Playwrights Patricia Cornelius and Van Badham, Artistic Directors Marion Potts and Ralph Myers and moderator Chris Mead discuss contemporary Australian theatre’s relationship to gender, diversity and the canon.
What broader representational responsibilities does the theatre have, and how can female playwrights be released from perceptions of tokenism and kid glove criticism?
Ralph Myers is Artistic Director of Belvoir Street Theatre and one of Australia’s foremost set designers. He has designed for most of the country’s major theatre companies, including extensively for Belvoir and Sydney Theatre Company as well as Melbourne Theatre Company, Bell Shakespeare, Griffin Theatre Company and Legs on The Wall.
‘You pay a price to be able to talk about your own country in the works in a really truthful and brutal way. A lot of people don’t want to hear that.’
Patricia Cornelius is a playwright of rare courage and power. As a founding member of Melbourne Workers Theatre, Patricia Cornelius has spent her career drawing attention to marginalised lives and issues surrounding class. Cornelius has written more than 35 plays, including Slut, The Call, Shit and Savages. She also co-wrote the Australian classic, Who’s Afraid of the Working Class? Cornelius is the recipient of the 2019 Windham Campbell Prize for Drama.

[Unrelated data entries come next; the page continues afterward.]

DFT results

At the ωB97M-V without VV10//ωB97X-D3(BJ) level, gaseous CoF4 (name: cobalt tetrafluoride) shows a total dipole moment of 0.00 D.
At the ωB97M-V without VV10//ωB97X-D3(BJ) level, gaseous ZrH2Cl (name: chlorodihydridozirconium) (remark: a structure keeps a stray imaginary mode) shows a total dipole moment of 0.65 D.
Calculations on the gas-phase dissociation WCl(NH2)⁻ → W(NH2) + Cl⁻ with ωB97M-V//ωB97X-D3(BJ) (remark: not checked against measurements; a ground state's spin is unsure) yield a D(0 K) of 2.30 eV.

With ωB97M-V//ωB97X-D3(BJ), we obtain for the dissociation of ZrO₂⁻ into ZrO⁻ and O in the gas phase (remark: not checked against measurements) a D(0 K) of 6.81 eV.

{"compound": "GaAs", "space_group": "No. 216", "system": "compressive loading in the [110] direction, uniaxial stress state", "method": "DFT (r2SCAN)", "lowest phonon frequency (over a small supercell's wavevectors without the translations, negative if imaginary, at 10% compressive strain) [THz]": 1.82, "lowest phonon frequency (over a small supercell's wavevectors without the translations, negative if imaginary, at 14% compressive strain) [THz]": 1.17}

Computed values

[DFT (r2SCAN)] SiGe [Iba2], (100) surface, 10.2 Å film, hydrogen-capped: z_max − z_min of the non-H nuclei in the slab = 7.955 Å, closest contact distance among atoms other than hydrogen = 2.350 Å
[DFT-PBE] hexagonal diamond Si [P63/mmc], (0001) surface, 15.9 Å film, hydrogen-capped: z_max − z_min of the non-H nuclei in the slab = 13.48 Å, closest contact distance among atoms other than hydrogen = 2.355 Å
[DFT-PBE] Ge(110) surface, H-passivated thin film, t = 6.1 Å: z_max − z_min of the non-H nuclei in the slab = 3.970 Å, closest contact distance among atoms other than hydrogen = 2.470 Å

Chris is literary director of the Melbourne Theatre Company.
Van Badham is a Melbourne-based writer, theatremaker, critic, activist, occasional broadcaster and one of Australia’s most controversial public intellectuals. She is currently employed as a political columnist and culture critic for Guardian Australia, while as a theatremaker she’s had more than 100 international productions of her work.